§ **Work instruction**
According to the text below on the singer Evans, what instrument did she learn to play at the age of 9?

Her version of “Satin Doll” is a good example. In previous performances, Evans has messed with the song’s rhythm, staggering the familiar lines in unexpected ways and putting accents in unfamiliar places. She might even toy with the words, adding new ones, deleting others.
“I work with the lyric just enough to imprint it on people’s memories,” she says. “People will come up to me and say, ‘I never knew what that song said before, I never heard it done that way,’ and they remember it. It releases a different chemical, helps them to remember their first love or the senior prom or some good thing. And that’s what jazz is all about: the spontaneous joy of making the music alive.”
Evans, who was born in El Paso, Tex., says she couldn’t avoid being around music while growing up. “My mother was a gospel singer. Our family sang everywhere, even in the car when we traveled. It was our activity together, music was the tie that binds. I learned early that when you felt bad, music could make you feel better.”
She learned to play the piano at 9 while rehabilitating from injuries she sustained after being struck by a car. “The only time my mother would let me sit up while I was recovering was to play the piano, first for 10 minutes, then for 20. Then I squeezed an hour out of it. It could be painful, but the music always made me feel better. That’s when I decided that this is the life for me.”

§ **Data shown**
Simulation summary

Crystal & System & Theory & Remark & Result \\
\hline
H at the coincidence interface of Ir(111) with Ti(0001) & one solute atom per 1.02 nm², matched at 16:13 surface cells, rotated by 13.9°, Ti strained by 2.7% and 2.7% & r2SCAN & not checked against measurements; an idealized interface, with no sites tried inside the Ti; the interface's composition is only metastable; a lower structure may exist; the conductor would break within itself first & free-surface segregation energy from an interstitial site in bulk Ir (negative if bound) (solute on the Ti fracture surface) -2.23 eV \\
N at the coincidence boundary between Ir (111) and TiN (001) & areal solute density 1/1.02 nm⁻², commensurate 16:11 surface cells, θ = 4.3°, ε(TiN) = 3.6%, 0.3% & r2SCAN & not checked against measurements; an idealized interface, with no sites tried inside the TiN & free-surface segregation energy from an interstitial site in bulk Ir (negative if bound) (solute on the Ir fracture surface) -3.10 eV \\
N at the coincidence-lattice interface between Ir(111) and Si-terminated 3C-SiC(111) & areal solute density 1/0.77 nm⁻², commensurate 4:3 surface cells, θ = 30°, ε(SiC) = 1.9%, 1.9% & r2SCAN & not checked against measurements; an idealized interface, with no sites tried inside the SiC; the conductor would break within itself first & free-surface segregation energy from an interstitial site in bulk Ir (negative if bound) (solute on the Ir fracture surface) -3.15 eV \\
boron at the Σ3 (111)[1$\bar{1}$0] symmetric tilt grain boundary in fcc iridium & 1 solute atom per 0.77 nm² & r2SCAN & not checked against measurements & free-surface segregation energy from an interstitial site in bulk Ir (negative if bound) (solute at its most stable site on either fracture surface) -1.35 eV \\
interfacial C in the Ir(111)/Si$_{3}$N$_{4}$(0001) coincidence interface (beta polymorph of Si$_{3}$N$_{4}$) & areal solute density 1/1.60 nm⁻², commensurate 25:3 surface cells, θ = 30°, ε(Si$_{3}$N$_{4}$) = 3.2%, 3.2% & r2SCAN & not checked against measurements; an idealized interface, with no sites tried inside the Si3N4 & free-surface segregation energy from an interstitial site in bulk Ir (negative if bound) (solute on the Ir fracture surface) -2.34 eV \\
H segregant at the O-terminated Ir(111)/SiO$_{2}$(0001) coincidence interface (SiO$_{2}$ as α-quartz) & areal solute density 1/0.83 nm⁻², commensurate 13:4 surface cells, θ = 13.9°, ε(SiO$_{2}$) = -0.4%, -0.4% & r2SCAN & not checked against measurements; an idealized interface, with no sites tried inside the SiO2; the partner has distorted; the fracture surfaces are metastable; the bare oxygen-rich face may have a lower form & free-surface segregation energy from an interstitial site in bulk Ir (negative if bound) (solute on the Ir fracture surface) -1.52 eV \\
Calculated properties

| compound | symmetry | theory | bulk modulus B_0 [GPa] |
|---|---|---|---|
| ThRhAsO | P4/nmm | r2SCAN | 159 |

First-principles data

hexagonal In3Mg2La in P63/mmc by r2SCAN -> avg. Bader vol. (La) 26.0 Å3, avg. Bader vol. (Mg) 9.6 Å3, avg. Bader vol. (In) 36.7 Å3
rhombohedral InPt8Ca3 in R3m by r2SCAN -> avg. Bader vol. (Ca) 12.6 Å3, avg. Bader vol. (Pt) 20.6 Å3, avg. Bader vol. (In) 18.6 Å3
Simulation summary

ordered AlP0.75As0.25 (Pmm2), Pb_{Al} center (next to 4 P), sublattice concentration 1/16 by DFT-r2SCAN -> net spin moment of the cell 0.988 μB, largest spin moment on one atom 0.116 μB
Au1 Nb2 Ru2 (P4/mbm), neutral Nb_{Au} center, periodic cell with 30 atoms by DFT-r2SCAN -> density of states within about 0.4 eV of the Fermi level 0.691 states/eV per atom
Mg1 Pt1 Zr2, film with its surfaces parallel to the (110) planes, approximately 12 Å thick, with In on the outermost Mg sites by DFT-PBEsol -> mean distance to the nearest neighbour 2.824 Å, height between the outermost atoms 9.585 Å, distance from a replaced site to the nearest atom of the rest of the film 2.867 Å
P2 Pd1 W1 (P63/mmc), (11-20) face, 8.5 Å slab by vdW-DF3-opt2 (remark: doubtful: it includes the strain energy of another functional's geometry) -> surface energy 1.92 J/m²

Calculated properties

DFT (r2SCAN) predicts that the Mo1 Si6 Ti2(001) surface (space group C222) (12.9 Å slab) has an average nearest-neighbour interatomic distance of 2.543 Å, a geometric slab thickness excluding atomic radii of 10.91 Å and a min. internuclear distance of 2.520 Å.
Simulation summary

Al₂O₃/GaN(0001) interface with a nearby oxygen vacancy, Ga-face (0001) GaN against a-Al₂O₃, interface 1, 1.1 Å into the amorphous side, local environment 2 Al + 1 Ga by hybrid DFT (HSE06) (remark: one site in one model; includes a wider rearrangement of the stack; a lower structure may be missing; this method missed its lab check; includes rebonding) → offset ΔQ of the potential energy minima in the configuration coordinate diagram, +2/0 15.0 amu^½ Å
ferroelectric orthorhombic HfO₂, Vac_Hf defect, spin-polarized, total moment 0 μB at charge state -2 and 1 μB at charge state -3, not the lowest-energy structure but a metastable one at charge state -3 by DFT (r2SCAN) (remark: one charge is never the lowest (negative U)) → generalized coordinate change ΔQ, charge states -2/-3 5.75 amu^½ Å, max. atomic displacement, -2/-3 1.02 angstrom
InGaZnO4 [P2/m], vacancy of Ga next to a vacancy of O, with its cations ordered, on the O site with 2 Ga + 2 Zn neighbours at a mean 1.99 Å, net spin 1 μB at charge 0 and 0 μB at charge -1 by DD-r²SCAN → generalized coordinate change ΔQ, charge states 0/-1 3.53 amu^½ Å, max. atomic displacement, 0/-1 0.25 angstrom
interstitial H near the interface of HfO2/SiO2 on Si(001), 0.7 Å into the Si from interface 1, the upper (001) face of Si against SiO2, bonded to 2 Si at charge +1, bonded to 1 Si at charge -1 by hybrid DFT (HSE06) (remark: one site in one model; a metastable level; this method missed its lab check; includes rebonding) → offset ΔQ of the potential energy minima in the configuration coordinate diagram, 0/-1 5.7 amu^½ Å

DFT results

## c-O₂Zr, external pressure of 1.5 GPa
PET-OMat-S (machine-learned potential) results
remark: without LO-TO splitting
highest zone-center phonon: 551 cm⁻¹
experiment: O2Zr (monoclinic, P21/c) at ambient pressure: highest zone-centre phonon = 753 cm⁻¹ (powder, Raman spectroscopy)

## anatase O₂Ti (I4₁/amd, tetragonal), applied [110]–[001] shear of +3%
DFT (PBEsol) results
remark: without LO-TO splitting
highest zone-center phonon: 622 cm⁻¹
experiment: unstrained O2Ti (anatase, I41/amd): highest zone-centre phonon = 639 cm⁻¹ (powder, Raman)

## CaPb3I8, sheet, +3% biaxial strain in its plane
PET-MAD-S 1.6 (machine-learned potential) results
remark: without LO-TO splitting
highest zone-center phonon: 162 cm⁻¹

## Ca₂FeNbO₆ (P4/mmm, tetragonal)
SevenNet-l3i5 (machine-learned potential) results
remark: without LO-TO splitting
highest zone-center phonon: 734 cm⁻¹

## AuPd₃ (Pm3̄m, cubic), using the Ag₃Au cell parameters
DFT (PBE) results
remark: without LO-TO splitting
highest zone-center phonon: 139 cm⁻¹

## AgAuO (P4/mmm, tetragonal)
DFT (PBE) results
remark: without LO-TO splitting
highest zone-center phonon: 412 cm⁻¹

## Te₂Zr (P3̄m1, trigonal)
PBE+D3(BJ) results
remark: without LO-TO splitting
highest zone-center phonon: 226 cm⁻¹

## rutile-type O₂Si, [110] axis strained uniaxially by +4.5%
DFT (PBEsol) results
remark: without LO-TO splitting
highest zone-center phonon: 894 cm⁻¹
experiment: unstrained O2Si (rutile (stishovite), P42/mnm): highest zone-centre phonon = 967 cm⁻¹ (Raman scattering)

## Li2SiWO6 (P4/m)
PET-MAD-S 1.6 (machine-learned potential) results
remark: without LO-TO splitting
highest zone-center phonon: 905 cm⁻¹

## AsCd₂Cl (R3̄m, rhombohedral)
PET-OMAD-S (machine-learned potential) results
remark: without LO-TO splitting
highest zone-center phonon: 160 cm⁻¹

## NbO₆SbSn₂ (P4/mmm, tetragonal)
SevenNet-0 (machine-learned potential) results
remark: without LO-TO splitting
highest zone-center phonon: 596 cm⁻¹

## FLaMg₂Te₃ (P6̄m2, hexagonal), ε_biax = +2.4% in the (0001) plane
DFT (PBEsol) results
remark: without LO-TO splitting
highest zone-center phonon: 273 cm⁻¹

## C15 ZrZn2 (Fd-3m), at 7.5 GPa
MACE-MPA-0 (machine-learned potential) results
remark: without LO-TO splitting
highest zone-center phonon: 259 cm⁻¹

## wurtzite GaN, applied [11̄00]–[0001] shear of +1.5%
GFN1-xTB (tight binding) results
remark: without LO-TO splitting
highest zone-center phonon: 461 cm⁻¹
experiment: unstrained GaN (P63mc): highest zone-centre phonon = 692 cm⁻¹ (300 K, inelastic x-ray scattering)

## β-MoSi2 (P6222), +1% biaxial strain in the (0001) plane
DFT (PBE) results
remark: without LO-TO splitting
highest zone-center phonon: 406 cm⁻¹
experiment: unstrained MoSi2 (I4/mmm): highest zone-centre phonon = 440 cm⁻¹ (Raman scattering)

## zinc-blende MgSe (F-43m)
AM05 results
remark: without LO-TO splitting
highest zone-center phonon: 272 cm⁻¹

First-principles data

DFT (r2SCAN) run on orthorhombic AgCuMn4Pt2 (space group C222) finished: magnetization M = 0.0 μB per atom
r²SCAN+rVV10 run on cubic BaFeO6ScSr (space group F-43m), in the unit cell of BaSrScTiO6 finished: largest local magnetic moment (spin contribution) = 2.517 μ_B
DFT (r2SCAN) run on Ca2AgBiTe4 (space group P2/m) finished: volume per atom = 32 A^3/atom
PET-OMat-S (machine-learned potential) run on orthorhombic CrNi5 (space group Cmmm) (remark: without LO-TO splitting) finished: top zone-centre optical mode = 286 cm-1
DFT (PBEsol) run on tetragonal SnZr2 (space group I4/mmm) finished: formation energy from the elements = -0.5 eV per atom
r²SCAN+D3(BJ) run on monoclinic bismuth selenoiodide (space group P2_1/m), -1% equibiaxial strain in (100) finished: electron band mass = 0.26 m₀
r²SCAN+rVV10+SOC run on LiSc2BiO6 (space group R3), -0.75% biaxial strain in the (0001) plane finished: elastic strain energy = 1.119 meV per atom, ⟨σ∥⟩ (tension positive) = -2.066 GPa
DFT (PBEsol) run on Ag3Sn (space group P63/mmc) finished: theoretical band gap = 0.0 eV [experiment: Ag3Sn (Pmmn): band gap = 0 eV (a metal, no gap)]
{"compound": "tetragonal Cs2CaSnBr6", "space_group": "P4/mmm, #123", "method": "HSE06@PBE", "theoretical direct gap E_g,dir [eV]": 1.804}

DFT results

Q: What does PBE0@PBE give for cubic BaSnO$_{3}$ (Pm$\bar{3}$m, No. 221)?
A: The computed minimum direct band gap is 3.662 eV.
In the lab, BaSnO3 (Pm-3m) shows a smallest direct gap of 3.5 eV (single crystal, onset of direct absorption, approximate, ellipsometry).

Task: estimate the GW (G0W0 from PBE) result for InAl3P4 (R3m) (+1.5% biaxial strain in the (10-10) plane).
Answer: computed minimum direct band gap 2.376 eV

Task: estimate the optB86b-vdW result for trigonal PtSSe (P3m1, No. 156).
Answer: computed minimum direct band gap 0.707 eV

§ **Result of this task**
The piano.